■ **TASK TO COMPLETE**:
Please answer these about the post on loading long strings to Oracle:
(a) Which Oracle versions stopped supporting setString and getString on CLOB columns?
(b) Who uses BioPerl with BioSQL and Oracle in a production database at work?
(c) With UTF16 as the database character set, up to how many characters long can a stored string be?

■ **TEXT EXCERPT**:
··········

[BioSQL-l] Loading long strings to Oracle

Richard HOLLAND hollandr at gis.a-star.edu.sg
Tue Jun 28 11:33:27 EDT 2005


We had similar trouble in BioJava when Oracle 9 and 10 suddenly stopped supporting the use of setString and getString on CLOB columns. Special code was required to force BioJava to detect the database and use the special Oracle CLOB-specific accession methods, just like your 'quick fix' of setting ora_type does below.

Hilmar is the best guy to talk to here as he uses BioPerl with BioSQL and Oracle in his production db at work.

Your annotation fails because you are using UTF16 as the character set in the database. This means that each character is stored as 16 bits or 2 bytes. As the limit in Oracle is 4000 bytes (note bytes not characters) this means that you can only store strings up to 2000 chars long with this encoding.

··········

■ **MATERIAL SUPPLIED**:
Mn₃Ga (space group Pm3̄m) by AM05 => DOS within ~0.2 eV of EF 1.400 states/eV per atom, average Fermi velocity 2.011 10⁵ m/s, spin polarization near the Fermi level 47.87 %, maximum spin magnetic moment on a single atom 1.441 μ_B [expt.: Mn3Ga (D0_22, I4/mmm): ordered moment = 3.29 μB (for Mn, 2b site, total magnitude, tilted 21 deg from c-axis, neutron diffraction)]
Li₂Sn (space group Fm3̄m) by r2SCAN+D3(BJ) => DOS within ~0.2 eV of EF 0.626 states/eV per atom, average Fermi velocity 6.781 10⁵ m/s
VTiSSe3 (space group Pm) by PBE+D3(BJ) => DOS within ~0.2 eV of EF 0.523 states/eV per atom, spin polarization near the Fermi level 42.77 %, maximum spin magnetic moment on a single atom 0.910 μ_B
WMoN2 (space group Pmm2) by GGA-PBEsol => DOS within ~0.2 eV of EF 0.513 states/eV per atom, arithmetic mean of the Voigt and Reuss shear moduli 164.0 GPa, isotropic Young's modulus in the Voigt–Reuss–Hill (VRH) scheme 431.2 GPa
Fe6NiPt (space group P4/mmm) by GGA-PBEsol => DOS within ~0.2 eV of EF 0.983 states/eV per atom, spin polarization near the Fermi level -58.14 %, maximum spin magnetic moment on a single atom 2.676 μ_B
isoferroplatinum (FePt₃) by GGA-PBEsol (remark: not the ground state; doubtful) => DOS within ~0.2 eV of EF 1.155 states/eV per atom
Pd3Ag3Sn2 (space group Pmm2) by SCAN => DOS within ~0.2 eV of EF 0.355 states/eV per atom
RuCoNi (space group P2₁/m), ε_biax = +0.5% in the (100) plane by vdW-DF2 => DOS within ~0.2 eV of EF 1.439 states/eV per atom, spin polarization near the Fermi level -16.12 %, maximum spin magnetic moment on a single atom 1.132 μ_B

··········

■ **REPLY**:
(a) Oracle 9 and 10
(b) Hilmar
(c) 2000 characters